Once you're in the club, you're entitled (and beholden) to a whole new set of rules. And just as there are about a zillion and six ways to run afoul of these rules, there are an equal number of ways the board may overstep these rules when requiring -- or disallowing -- things that are beyond the scope of the written rules. (Let's assume the building rules themselves are lawful -- a whole other ball of wax.) Additionally, the board has a fiduciary duty to be responsible with shareholder's money, and to keep the building and premises safe and in good repair.
Simply, if the board oversteps the bounds of the written rules or if it fails in any part of its fiduciary duty, you may have a legal case against it. First, exhaust all available options for settling the complaint peaceably (keep all documentation), and then contact an attorney who specializes in co-op complaints.

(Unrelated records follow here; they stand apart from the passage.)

Relaxed structures: Sn2GeSSe5

The amount of In in a sheet of Sn2GeSSe5 was varied, by putting it in place of one Sn atom (next to 2 S and 4 Se) in cells of 63, 27 and 18 atoms. In each cell the atoms and the in-plane lattice relaxed.

A sheet of Sn2GeSSe5, relaxed in PBEsol:
9
Lattice="9.7788 -0.003 0 -0.7019 3.6409 0 0 0 16.2132" pbc="T T F"
Se 2.201 0.424 6.538
Se 8.358 1.611 6.481
Se 4.786 2.811 6.568
Sn 0.051 0.01 8.06
Sn 6.253 1.205 8.138
Ge 2.765 2.421 8.08
S 0.819 2.046 9.465
Se 4.045 0.78 9.622
Se 7.03 3.243 9.726

A sheet of Sn2GeSSe5, relaxed in r2SCAN+rVV10:
9
Lattice="9.82 -0.0019 0 -0.7044 3.6541 0 0 0 16.2132" pbc="T T F"
Se 2.203 0.425 6.548
Se 8.394 1.618 6.489
Se 4.813 2.823 6.579
Sn 0.049 0.009 8.058
Sn 6.282 1.211 8.138
Ge 2.775 2.43 8.082
S 0.814 2.052 9.455
Se 4.07 0.785 9.614
Se 7.061 3.256 9.716

In substituting for Sn (next to 2 S and 4 Se) in a sheet of Sn2GeSSe5, 7.14% In, spin-polarized, relaxed in PBEsol:
63
Lattice="-11.8714 10.8841 0 -6.9745 -14.5172 0 0 0 16.2132" pbc="T T F"
Se -8.413 -12.9 6.485
Se -5.471 -10.457 6.525
Se -9.096 -9.281 6.476
Se -6.174 -6.828 6.513
Se -9.807 -5.653 6.466
Se -6.883 -3.209 6.509
Se -10.521 -2.028 6.474
Se -7.583 0.42 6.509
Se -11.206 1.602 6.466
Se -8.27 4.044 6.513
Se -11.895 5.234 6.476
Se -8.966 7.674 6.525
Se -12.606 8.847 6.485
Se -12.665 -8.097 6.555
Se -13.381 -4.462 6.579
Se -3.596 -4.448 6.559
Se -16.617 -3.203 6.559
Se -14.081 -0.832 6.579
Se -4.302 -0.829 6.551
Se -14.767 2.808 6.555
Se -4.992 2.792 6.559
Sn -8.319 -7.253 8.046
Sn -9.025 -3.62 8.043
Sn -9.724 0.006 8.043
Sn -10.419 3.64 8.046
Sn -7.615 -10.9 8.062
Sn -11.19 -9.694 8.141
Ge -4.909 -8.477 8.074
Sn -11.896 -6.062 8.141
Ge -15.407 -4.842 8.114
Ge -5.607 -4.841 8.071
In -18.809 -3.626 8.142
Sn -2.803 -2.41 8.148
Ge -16.103 -1.232 8.114
Ge -6.302 -1.215 8.061
Sn -13.297 1.205 8.141
Sn -3.498 1.196 8.148
Ge -7.005 2.41 8.071
Sn -13.991 4.84 8.141
Ge -7.709 6.045 8.074
Sn -11.121 7.288 8.062
Sn -12.61 -2.431 8.161
S -7.551 -5.217 9.448
S -8.24 -1.588 9.444
S -8.949 2.036 9.448
S -6.135 -12.418 9.5
S -6.848 -8.835 9.452
S -9.641 5.657 9.452
S -10.312 9.247 9.5
Se -14.082 -6.49 9.627
Se -4.327 -6.482 9.616
Se -5.03 -2.861 9.608
Se -15.486 0.79 9.627
Se -5.733 0.786 9.608
Se -6.427 4.408 9.616
Se -9.716 -11.271 9.742
Se -10.409 -7.652 9.726
Se -11.102 -4.024 9.731
Se -14.793 -2.852 9.661
Se -11.803 -0.391 9.731
Se -12.508 3.234 9.726
Se -13.21 6.852 9.742
Se -2.116 -0.408 9.773

In substituting for Sn (next to 2 S and 4 Se) in a sheet of Sn2GeSSe5, 7.14% In, spin-polarized, relaxed in r2SCAN+rVV10:
63
Lattice="-11.9029 10.9755 0 -6.9698 -14.6138 0 0 0 16.2132" pbc="T T F"
Se -8.374 -12.981 6.5
Se -9.092 -9.329 6.485
Se -6.184 -6.863 6.521
Se -9.824 -5.679 6.469
Se -6.895 -3.224 6.509
Se -10.536 -2.031 6.474
Se -7.599 0.43 6.509
Se -11.231 1.62 6.469
Se -8.292 4.072 6.521
Se -11.908 5.281 6.485
Se -12.6 8.938 6.5
Se -5.469 -10.529 6.555
Se -12.667 -8.132 6.57
Se -13.399 -4.471 6.591
Se -3.574 -4.478 6.56
Se -16.625 -3.205 6.582
Se -14.101 -0.83 6.591
Se -4.286 -0.826 6.551
Se -14.783 2.84 6.57
Se -4.982 2.829 6.56
Se -8.991 7.741 6.555
Sn -8.333 -7.291 8.044
Sn -9.043 -3.635 8.031
Ge -6.316 -1.218 8.04
Sn -9.746 0.013 8.031
Sn -10.446 3.671 8.044
Sn -7.625 -10.963 8.069
Sn -11.198 -9.749 8.135
Ge -4.915 -8.525 8.076
Sn -11.912 -6.095 8.145
Ge -5.616 -4.866 8.058
Sn -2.806 -2.426 8.129
Sn -13.324 1.23 8.145
Sn -3.506 1.21 8.129
Ge -7.022 2.429 8.058
Sn -14.02 4.888 8.135
Ge -7.731 6.087 8.076
Sn -11.154 7.343 8.069
Ge -15.429 -4.877 8.151
In -18.854 -3.635 8.186
Sn -12.632 -2.435 8.159
Ge -16.137 -1.208 8.151
S -6.859 -8.884 9.445
S -7.568 -5.241 9.43
S -8.261 -1.592 9.421
S -8.974 2.052 9.43
S -9.67 5.697 9.445
S -6.143 -12.499 9.51
S -10.349 9.319 9.51
Se -14.089 -6.524 9.634
Se -4.323 -6.518 9.602
Se -5.027 -2.873 9.584
Se -15.505 0.819 9.634
Se -5.735 0.798 9.584
Se -6.436 4.444 9.602
Se -9.725 -11.346 9.724
Se -10.419 -7.694 9.714
Se -11.12 -4.04 9.713
Se -14.811 -2.855 9.664
Se -11.825 -0.383 9.713
Se -12.533 3.27 9.714
Se -13.245 6.918 9.724
Se -2.138 -0.412 9.764

In substituting for Sn (next to 2 S and 4 Se) in a sheet of Sn2GeSSe5, 16.7% In, spin-polarized, relaxed in PBEsol:
27
Lattice="8.3546 7.2609 0 -10.455 3.6347 0 0 0 16.2132" pbc="T T F"
Se -1.414 1.619 6.472
Se 1.495 4.047 6.514
Se -8.217 4.066 6.545
Se -2.125 5.241 6.482
Se 4.075 6.436 6.526
Se 0.792 7.694 6.514
Se -2.811 8.867 6.472
Se -4.989 2.819 6.558
Se -5.684 6.424 6.558
Ge 2.056 6.047 8.021
Ge 2.737 2.411 8.102
Sn -0.643 3.629 8.066
Sn 5.55 4.847 8.114
Sn -1.348 7.288 8.066
Sn 4.853 8.459 8.114
Ge 1.337 9.675 8.102
In -10.42 3.641 8.162
Sn -4.223 4.836 8.154
S 0.133 5.676 9.444
S 0.832 2.094 9.497
S -0.549 9.261 9.497
Se -6.417 4.413 9.643
Se 3.346 4.418 9.6
Se 2.648 8.038 9.6
Se -2.744 3.234 9.729
Se -3.445 6.873 9.729
Se 6.223 6.85 9.753

In substituting for Sn (next to 2 S and 4 Se) in a sheet of Sn2GeSSe5, 16.7% In, spin-polarized, relaxed in r2SCAN+rVV10:
27
Lattice="8.3886 7.293 0 -10.4986 3.6519 0 0 0 16.2132" pbc="T T F"
Se -1.43 1.632 6.479
Se -8.257 4.084 6.548
Se 1.495 4.068 6.525
Se -2.131 5.265 6.487
Se 4.096 6.466 6.547
Se 0.79 7.724 6.525
Se -2.83 8.899 6.479
Se -5.001 2.829 6.568
Se -5.701 6.46 6.568
Ge 2.062 6.073 8.031
Ge 2.745 2.423 8.103
Sn -0.647 3.646 8.061
Sn -4.237 4.859 8.145
Sn 5.573 4.868 8.123
Sn -1.355 7.32 8.061
Sn 4.873 8.497 8.123
Ge 1.339 9.716 8.103
In -10.467 3.658 8.152
S 0.121 5.699 9.436
S 0.831 2.103 9.483
S -0.557 9.302 9.483
Se -6.436 4.435 9.629
Se 3.366 4.437 9.597
Se 2.665 8.077 9.597
Se -2.753 3.253 9.718
Se -3.456 6.901 9.718
Se 6.26 6.883 9.746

Common sources of legal cases include unfair rejections of attempts to sell, renovations proposed by the occupant, renovations requested by the board and all aspects of living in close proximity to others. (Really, there are so many rules and such Byzantine regulations that you'll need an attorney's expert help to navigate your specific grievance.)
But before you decide to take on your co-op board in a legal battle, ask yourself if it's really worth it. Litigation is expensive, time-consuming and divisive. Are you willing to pay all three prices? Know the answer before you head to court.